PARIS — The Paris appeals court today ordered former Societe Generale trader Jerome Kerviel to spend three years in prison and pay back a staggering (euro) 4.9 billion (about $7 billion) in damages for one of the biggest trading frauds in history.
The 35-year-old Kerviel, who never profited personally from his unauthorized trades, says he was a scapegoat for the bank and a victim of a financial system that runs on greed and profits. His lawyer David Koubbi called the verdict “absolutely lamentable” and said his team will consider taking the case to France’s highest court.
A lower court convicted Kerviel in October 2010 of forgery, breach of trust and unauthorized computer use for covering up bets worth nearly (euro) 50 billion in 2007 and 2008. By the time his trades were discovered and made public, he had amassed losses of almost (euro) 5 billion on those bets.

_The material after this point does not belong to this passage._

- Y$_3$As$_2$Bi [P-3m1], P-3m1 order with 33% unlike pairs: DFT (r2SCAN) N(E) within ~0.4 eV of E$_F$ 0.165 states/eV per atom
- ZrWV2C4 [C2/m]: DFT (r2SCAN) Debye temperature from elastic wave velocities 715.6 K
- Mn$_2$Pd$_4$InPb [R-3m]: MACE-MPA-0 (machine-learned potential) C$_{11}$ 172.7 GPa, C$_{12}$ 95.78 GPa, C$_{13}$ 78.25 GPa, C$_{33}$ 179.6 GPa, C$_{44}$ 19.98 GPa
- Pb$_2$Cd$_2$SnSe$_5$ [P-1], at 1 GPa: DFT (r2SCAN) lattice parameter a 7.270 Å, lattice parameter b 8.346 Å, c 9.394 Å, ρ$_{calc}$ 7.362 g cm⁻³, ⟨d$_{NN}$⟩ 2.876 Å, shortest Sn–neighbor distance in the first coordination shell 2.898 Å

The sentence — a five-year prison term, with two years suspended, plus the payback of all the losses he incurred — shocked many in the French public. After a global financial crisis that many blamed on big banks, many believed Kerviel’s claim that he was a victim of an unjust system.
The appeals court Wednesday upheld the full conviction and sentence. It did not send Kerviel directly to prison, leaving him free pending his decision on whether to appeal to the Court of Cassation. He has five days to make that decision.
Kerviel arrived at the courthouse in a dark suit and looking tense and left through a back entrance without speaking to reporters. He had sought an acquittal, saying the bank had turned a blind eye to his exorbitant trades as long as they made money. Prosecutors and the bank say that isn’t true.
Societe Generale lawyer Jean Veil said the verdict was “a great satisfaction.” He suggested the bank wouldn’t make Kerviel pay back the full multibillion-euro sum, and would take into account his income and assets.
“Societe Generale will look at it with realism,” Veil told reporters. But he added, “It would have been indecent for Mr. Kerviel to be able to preserve revenues coming from the exploitation of his fraud” such as book or movie deals.